Using the README on grounding commands for autonomous vehicles, answer the following:
(a) On which repository is the code built?
(b) Which Python version is specified when the conda environment is created?
(c) To what path should the mapping file be moved?

» Document section
——————
This repository contains the source code for our IROS 2022 paper "Grounding Commands for Autonomous Vehicles via Region-specific Dynamic Layer Attention".
Our code is built on the excellent repository of VOLTA.
We also upload a demo video of our model in here.
If you use this code, please cite our paper:
@inproceedings{conf/acl/chan19keyphraseRL,
title={Grounding Commands for Autonomous Vehicles via Layer Fusion with Region-specific Dynamic Layer Attention},
author={Hou Pong Chan and Mingxi Guo and Cheng-Zhong Xu},
booktitle={Proceedings of IROS},
year={2022}
}
1. Create a fresh conda environment, and install all dependencies.
conda create -n volta python=3.6
conda activate volta
pip install -r requirements.txt
2. Install PyTorch
conda install pytorch=1.4.0 torchvision=0.5 cudatoolkit=10.1 -c pytorch
3. Install apex. If you use a cluster, you may want to first run commands like the following:
module load cuda/10.1.105
module load gcc/8.3.0-cuda
4. Setup the refer
submodule for Referring Expression Comprehension:
cd tools/refer; make
5. Install this codebase as a package in this environment.
python setup.py develop
We conduct experiments on the Talk2Car dataset. If you use this dataset, please cite their paper.
Thierry Deruyttere, Simon Vandenhende, Dusan Grujicic, Luc Van Gool, Marie-Francine Moens:
Talk2Car: Taking Control of Your Self-Driving Car. EMNLP 2019
The followings are our preprocessed data.
First, create a directory mkdir ./data/talk2car/
.
Download the image tar.gz file from here, extract it, and move the images
directory to ./data/talk2car/images
, i.e., mv images ./data/talk2car/images
.
Download the mapping file from here and move this file to ./data/talk2car/talk2car_w_rpn_no_duplicates.json
.
——————
» Data section
Relaxed structures: BiInS3

In BiInS3, a fraction x of the S atoms was replaced by Te. Every composition used one cell of 10 atoms with 6 of these sites, and the atoms and the lattice relaxed.

BiInS3 (Cm), relaxed in rVV10 (our DFT code):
——————
» Solution for this exercise
(a) VOLTA
(b) 3.6
(c) ./data/talk2car/talk2car_w_rpn_no_duplicates.json